WHAT THE TASK REQUIRES: Repeat exactly the lines from the start of the entries below through the line containing "orthorhombic WMo3S6Se2 (Pmm2, no.". Omit the rest.

DATA PROVIDED:
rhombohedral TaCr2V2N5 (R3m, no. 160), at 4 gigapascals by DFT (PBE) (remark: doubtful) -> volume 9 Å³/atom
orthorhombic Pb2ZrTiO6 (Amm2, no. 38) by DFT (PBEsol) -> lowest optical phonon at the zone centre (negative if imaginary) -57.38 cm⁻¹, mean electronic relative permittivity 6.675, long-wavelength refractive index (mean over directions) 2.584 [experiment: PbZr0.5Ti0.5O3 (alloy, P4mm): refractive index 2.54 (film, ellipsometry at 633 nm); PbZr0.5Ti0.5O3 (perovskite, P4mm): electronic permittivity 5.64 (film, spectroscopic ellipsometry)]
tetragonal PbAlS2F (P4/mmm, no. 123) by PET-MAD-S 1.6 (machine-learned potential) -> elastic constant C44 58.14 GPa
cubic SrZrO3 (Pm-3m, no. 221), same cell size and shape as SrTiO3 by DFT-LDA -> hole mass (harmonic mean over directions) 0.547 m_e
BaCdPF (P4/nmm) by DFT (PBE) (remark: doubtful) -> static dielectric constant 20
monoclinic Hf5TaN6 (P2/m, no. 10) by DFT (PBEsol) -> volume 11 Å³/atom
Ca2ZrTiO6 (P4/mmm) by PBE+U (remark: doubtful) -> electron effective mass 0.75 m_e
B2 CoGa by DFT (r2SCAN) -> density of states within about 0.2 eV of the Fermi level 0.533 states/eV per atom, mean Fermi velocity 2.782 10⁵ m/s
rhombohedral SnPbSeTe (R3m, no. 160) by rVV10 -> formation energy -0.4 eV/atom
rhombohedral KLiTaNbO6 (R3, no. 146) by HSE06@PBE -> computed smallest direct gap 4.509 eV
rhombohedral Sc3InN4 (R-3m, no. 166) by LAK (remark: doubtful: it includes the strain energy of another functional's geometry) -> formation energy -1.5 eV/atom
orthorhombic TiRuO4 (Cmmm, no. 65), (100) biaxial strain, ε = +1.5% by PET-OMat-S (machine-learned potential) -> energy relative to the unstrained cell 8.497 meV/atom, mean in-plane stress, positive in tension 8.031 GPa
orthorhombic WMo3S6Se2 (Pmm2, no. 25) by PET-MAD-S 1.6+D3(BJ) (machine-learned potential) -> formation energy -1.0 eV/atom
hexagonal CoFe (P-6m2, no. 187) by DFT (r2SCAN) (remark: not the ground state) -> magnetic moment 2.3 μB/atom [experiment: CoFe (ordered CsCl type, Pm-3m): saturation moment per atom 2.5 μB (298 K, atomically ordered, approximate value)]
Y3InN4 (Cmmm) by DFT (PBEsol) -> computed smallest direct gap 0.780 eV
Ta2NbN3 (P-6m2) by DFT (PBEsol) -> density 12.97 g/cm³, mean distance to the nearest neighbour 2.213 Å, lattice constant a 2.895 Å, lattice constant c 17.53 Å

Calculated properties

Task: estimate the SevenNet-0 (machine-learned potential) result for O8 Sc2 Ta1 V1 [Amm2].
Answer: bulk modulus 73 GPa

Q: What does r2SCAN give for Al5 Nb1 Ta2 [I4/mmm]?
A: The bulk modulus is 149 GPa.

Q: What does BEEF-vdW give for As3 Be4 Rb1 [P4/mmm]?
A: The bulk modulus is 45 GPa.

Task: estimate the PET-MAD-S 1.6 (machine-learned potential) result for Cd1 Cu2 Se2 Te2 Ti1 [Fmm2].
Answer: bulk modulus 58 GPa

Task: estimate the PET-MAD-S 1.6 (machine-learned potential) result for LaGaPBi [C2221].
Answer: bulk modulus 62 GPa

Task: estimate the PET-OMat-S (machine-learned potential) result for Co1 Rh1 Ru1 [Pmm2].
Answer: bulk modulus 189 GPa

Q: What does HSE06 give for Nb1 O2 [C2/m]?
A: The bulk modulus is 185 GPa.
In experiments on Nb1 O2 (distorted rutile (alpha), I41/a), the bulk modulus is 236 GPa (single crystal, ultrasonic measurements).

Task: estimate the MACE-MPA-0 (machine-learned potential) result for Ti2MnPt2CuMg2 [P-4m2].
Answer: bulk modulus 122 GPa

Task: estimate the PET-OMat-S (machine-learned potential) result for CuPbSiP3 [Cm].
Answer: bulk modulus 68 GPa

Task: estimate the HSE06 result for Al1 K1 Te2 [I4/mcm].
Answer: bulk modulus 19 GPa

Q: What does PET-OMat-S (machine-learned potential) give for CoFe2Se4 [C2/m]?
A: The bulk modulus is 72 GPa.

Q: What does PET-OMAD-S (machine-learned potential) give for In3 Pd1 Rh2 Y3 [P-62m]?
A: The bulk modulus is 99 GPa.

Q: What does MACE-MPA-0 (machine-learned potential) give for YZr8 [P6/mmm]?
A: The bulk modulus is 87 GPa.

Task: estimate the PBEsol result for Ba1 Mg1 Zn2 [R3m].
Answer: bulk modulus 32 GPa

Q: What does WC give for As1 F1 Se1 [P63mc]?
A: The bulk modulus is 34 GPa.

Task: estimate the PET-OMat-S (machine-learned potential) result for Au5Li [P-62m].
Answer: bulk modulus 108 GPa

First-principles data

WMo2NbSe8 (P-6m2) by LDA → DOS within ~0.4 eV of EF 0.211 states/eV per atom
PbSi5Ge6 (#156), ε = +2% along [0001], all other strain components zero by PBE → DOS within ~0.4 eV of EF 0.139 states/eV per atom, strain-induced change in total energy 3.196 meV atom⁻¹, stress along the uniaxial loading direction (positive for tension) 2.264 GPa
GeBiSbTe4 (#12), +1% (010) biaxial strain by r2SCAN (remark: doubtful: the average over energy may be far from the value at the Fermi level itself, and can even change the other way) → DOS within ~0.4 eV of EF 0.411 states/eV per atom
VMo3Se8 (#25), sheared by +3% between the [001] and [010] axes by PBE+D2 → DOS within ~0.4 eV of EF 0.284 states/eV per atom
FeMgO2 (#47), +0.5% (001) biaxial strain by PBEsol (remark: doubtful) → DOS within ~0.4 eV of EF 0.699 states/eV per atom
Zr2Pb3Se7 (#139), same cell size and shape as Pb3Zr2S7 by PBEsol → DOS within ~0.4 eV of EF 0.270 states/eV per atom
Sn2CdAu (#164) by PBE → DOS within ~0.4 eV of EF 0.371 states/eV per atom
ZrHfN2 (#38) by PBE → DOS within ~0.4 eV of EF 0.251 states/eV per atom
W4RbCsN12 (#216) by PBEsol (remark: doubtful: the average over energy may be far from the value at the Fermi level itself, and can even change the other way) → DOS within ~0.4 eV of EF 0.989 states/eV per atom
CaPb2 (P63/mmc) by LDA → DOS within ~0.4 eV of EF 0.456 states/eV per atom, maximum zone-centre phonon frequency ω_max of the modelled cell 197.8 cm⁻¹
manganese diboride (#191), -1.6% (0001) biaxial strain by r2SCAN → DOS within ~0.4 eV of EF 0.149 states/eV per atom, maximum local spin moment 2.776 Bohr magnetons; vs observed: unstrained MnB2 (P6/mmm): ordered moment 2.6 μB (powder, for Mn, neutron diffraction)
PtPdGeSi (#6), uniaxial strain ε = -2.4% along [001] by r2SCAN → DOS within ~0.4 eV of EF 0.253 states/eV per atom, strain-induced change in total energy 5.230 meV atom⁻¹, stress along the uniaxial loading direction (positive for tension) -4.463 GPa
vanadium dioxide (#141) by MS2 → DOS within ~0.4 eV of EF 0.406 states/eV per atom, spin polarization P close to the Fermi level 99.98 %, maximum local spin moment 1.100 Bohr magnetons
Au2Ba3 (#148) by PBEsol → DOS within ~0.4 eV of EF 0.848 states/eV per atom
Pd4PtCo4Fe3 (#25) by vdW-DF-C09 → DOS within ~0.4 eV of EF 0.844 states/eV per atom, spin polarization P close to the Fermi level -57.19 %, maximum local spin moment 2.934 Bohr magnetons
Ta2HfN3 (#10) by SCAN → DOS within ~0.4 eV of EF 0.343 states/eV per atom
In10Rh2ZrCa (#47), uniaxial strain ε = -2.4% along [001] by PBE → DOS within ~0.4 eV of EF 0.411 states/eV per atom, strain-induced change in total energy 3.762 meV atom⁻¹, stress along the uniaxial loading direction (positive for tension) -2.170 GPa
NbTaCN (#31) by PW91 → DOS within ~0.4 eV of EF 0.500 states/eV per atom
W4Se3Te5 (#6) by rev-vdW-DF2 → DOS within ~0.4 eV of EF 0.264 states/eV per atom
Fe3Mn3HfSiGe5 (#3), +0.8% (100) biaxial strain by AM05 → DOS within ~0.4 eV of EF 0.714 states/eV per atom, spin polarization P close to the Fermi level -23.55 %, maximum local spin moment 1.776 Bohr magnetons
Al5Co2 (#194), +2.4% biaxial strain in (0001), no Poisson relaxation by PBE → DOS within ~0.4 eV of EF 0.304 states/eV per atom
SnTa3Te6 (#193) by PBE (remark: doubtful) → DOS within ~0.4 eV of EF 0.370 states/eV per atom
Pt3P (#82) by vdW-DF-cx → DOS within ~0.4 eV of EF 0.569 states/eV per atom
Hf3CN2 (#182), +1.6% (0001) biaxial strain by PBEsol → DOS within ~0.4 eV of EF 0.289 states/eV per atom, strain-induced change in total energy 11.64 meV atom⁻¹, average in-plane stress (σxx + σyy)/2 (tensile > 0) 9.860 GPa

SOLUTION FOR THIS PROBLEM:
rhombohedral TaCr2V2N5 (R3m, no. 160), at 4 gigapascals by DFT (PBE) (remark: doubtful) -> volume 9 Å³/atom
orthorhombic Pb2ZrTiO6 (Amm2, no. 38) by DFT (PBEsol) -> lowest optical phonon at the zone centre (negative if imaginary) -57.38 cm⁻¹, mean electronic relative permittivity 6.675, long-wavelength refractive index (mean over directions) 2.584 [experiment: PbZr0.5Ti0.5O3 (alloy, P4mm): refractive index 2.54 (film, ellipsometry at 633 nm); PbZr0.5Ti0.5O3 (perovskite, P4mm): electronic permittivity 5.64 (film, spectroscopic ellipsometry)]
tetragonal PbAlS2F (P4/mmm, no. 123) by PET-MAD-S 1.6 (machine-learned potential) -> elastic constant C44 58.14 GPa
cubic SrZrO3 (Pm-3m, no. 221), same cell size and shape as SrTiO3 by DFT-LDA -> hole mass (harmonic mean over directions) 0.547 m_e
BaCdPF (P4/nmm) by DFT (PBE) (remark: doubtful) -> static dielectric constant 20
monoclinic Hf5TaN6 (P2/m, no. 10) by DFT (PBEsol) -> volume 11 Å³/atom
Ca2ZrTiO6 (P4/mmm) by PBE+U (remark: doubtful) -> electron effective mass 0.75 m_e
B2 CoGa by DFT (r2SCAN) -> density of states within about 0.2 eV of the Fermi level 0.533 states/eV per atom, mean Fermi velocity 2.782 10⁵ m/s
rhombohedral SnPbSeTe (R3m, no. 160) by rVV10 -> formation energy -0.4 eV/atom
rhombohedral KLiTaNbO6 (R3, no. 146) by HSE06@PBE -> computed smallest direct gap 4.509 eV
rhombohedral Sc3InN4 (R-3m, no. 166) by LAK (remark: doubtful: it includes the strain energy of another functional's geometry) -> formation energy -1.5 eV/atom
orthorhombic TiRuO4 (Cmmm, no. 65), (100) biaxial strain, ε = +1.5% by PET-OMat-S (machine-learned potential) -> energy relative to the unstrained cell 8.497 meV/atom, mean in-plane stress, positive in tension 8.031 GPa
orthorhombic WMo3S6Se2 (Pmm2, no. 25) by PET-MAD-S 1.6+D3(BJ) (machine-learned potential) -> formation energy -1.0 eV/atom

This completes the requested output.